United States Supreme Court C. Douglas Welty
Attorney at Law

A Professional Corporation

Frequently Asked Questions about
Estate Planning, Wills, Trusts, and Probate

  • Will I owe federal or Virginia estate taxes?

The estate tax, sometimes called the “death tax,” is a wealth tax imposed on property left by a deceased person. There are separate federal and state estate taxes. For Virginians dying before July 1, 2007, Virginia's state estate tax began at about 8 percent on estates over $2 million, and rose to about 16 percent for estates over $10 million. Thankfully, the Virginia estate tax has been repealed for the estates of people dying on or after July 1, 2007.

The federal estate tax is being phased out under the Economic Growth and Tax Relief Reconciliation Act of 2001, but it hasn't gone away yet. And it could still return from the grave in 2011 under the sunset provisions of that Act, unless Congress gets moving.

Technically, all estates are liable for estate tax, but each taxpayer has an federal estate tax exclusion (for persons dying in 2008) amount of $2 million. The practical result is that there usually is no estate tax payable if a deceased person who has not made large gifts during his lifetime leaves less than $2 million worth of property. (In 2009, the estate tax exclusion amount will increase to $3.5 million. The estate tax (but not the gift tax) is eliminated entirely in 2010, but is scheduled to return again in 2011.)

This $2 million exclusion sounds like a huge amount to most young families, but in fact, many Northern Virginia homeowners with IRAs or 401(k) retirement plans, a moderate amount of home equity, and reasonable amounts of life insurance and personal savings have "estate net worth" figures approaching or above $2 million. This means that, unless they take action to reduce their estate taxes, every dollar they leave their children above the $2 million exclusion will be taxed at federal rates currently at 45 percent  – with even higher effective rates for many retirement account distributions (which may be subject to income taxes as well as estate taxes).
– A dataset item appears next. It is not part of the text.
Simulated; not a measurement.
{"formula": "K3MnBr5", "space_group": "I4/mcm", "property": "effective masses", "method": {"name": "r²SCAN+U+rVV10 without spin–orbit coupling or phonons, as the bare bands' conductivity masses, averaged over each edge's carriers at 300 K", "program": "The DFT code and BoltzTraP2 26.3.1"}, "notes": ["A carrier's mass is the harmonic mean over directions.", "The distance to the next band is the least at one k-point, among the states within 0.1 eV of the edge.", "The moments are held in their order, which a real crystal may have lost at 300 K. Another order, even of nearly the same energy, can halve or double a heavy mass.", "These masses can depend strongly on the U, and with the same U two codes differed by a quarter in one of our tests. Real carriers in such a crystal may hop as small polarons, which are left out.", "Coordinates of k are in the reciprocal axes of the conventional cell.", "The remaining notes are on the crystal's structure and ground state.", "In our tests on five chlorides and bromides, the gap in r²SCAN with a U was up to 1.5 eV too narrow.", "r²SCAN+U+rVV10 can choose the wrong magnetic order, or give one to a crystal that really has none."], "caution": "Some of these results are doubtful; see the notes after them.", "structure": {"cell": {"a": 8.697, "c": 15.09}, "sites": [["K", "4a", 0, 0, 0.25], ["K", "8h", 0.1541, 0.6541, 0], ["Mn", "4b", 0, 0.5, 0.25], ["Br", "4c", 0, 0, 0], ["Br", "16l", 0.1575, 0.6575, 0.3533]], "relaxed_in": "r²SCAN+U+rVV10 (U = 1.7 eV on Mn)", "starting_structure": "a calculated one from the Alexandria database"}, "values": {"electron_mass_mₑ": 2.0, "electron_masses_by_direction_mₑ": {"in the ab plane": 2.1, "along c": 1.9}, "electron_density_of_states_mass_mₑ": 1.1, "effective_density_of_conduction_states_at_300_K_per_cm3": 2.8e+19, "conduction_bottom_at": "Γ", "distance_to_the_next_conduction_band_of_its_spin_eV": 0.07, "hole_mass_mₑ": 4.0, "hole_masses_by_direction_mₑ": {"in the ab plane": 3.6, "along c": 5.1}, "hole_density_of_states_mass_mₑ": 2.9, "effective_density_of_valence_states_at_300_K_per_cm3": 1.3e+20, "valence_top_at": "zone-boundary point k = (0, 0, 1)", "distance_to_the_next_valence_band_of_its_spin_eV": 0.08}, "ground_state": {"method": "r²SCAN+U+rVV10", "program": "dft", "energy_above_hull_meV_per_atom": 33, "magnetic_order": "antiferromagnetic"}, "notes_on_the_results": {"on_the_method": {"known_error": "We have no test on magnets or on bands as narrow as its holes', whose masses depend strongly on the functional and the U, and whose real carriers often hop as small polarons."}}, "run_times": {"this_property": ["r²SCAN+U+rVV10 single point with band energies, 5 runs (18 atoms, 75 k-points, spin-polarised): from 38 s (bands at 18 k-points) to 4.5 min (bands at 320 k-points) on 16 vCPUs (Intel Xeon), summing to 12 min.", "BoltzTraP2, band interpolation and Boltzmann transport (18 atoms, 24 bands, 134 irreducible k-points): 7 s on 4 vCPUs (Intel Xeon).", "Together these used 3.3 vCPU-hours."]}}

No federal estate tax is imposed on any property left outright, or in certain types of trusts, to a surviving U.S. citizen spouse, or on property left to a qualified charity. Married people who are U.S. citizens therefore may leave up to $2 million to their children and the balance of their estates to a surviving spouse (or charity), completely avoiding any estate taxes at the time of the first death. But property left to that surviving spouse will be subject to estate taxes at the time of the survivor’s death (unless it is left to charity or to a new surviving spouse).

The estate tax is levied at high marginal rates, and is computed based upon the total value of all property (including proceeds of insurance policies owned by the deceased person) transferred due to the deceased person’s death (excluding bequests to a surviving spouse or to charity). The value of an estate for estate tax purposes generally will be substantially larger than the “probate estate,” which usually does not include life insurance proceeds, retirement accounts, entireties or survivorship property, or property held in revocable living trusts.

As of January 1, 2008, the federal estate tax is set at a marginal rate of 45% for estates of more than $2 million.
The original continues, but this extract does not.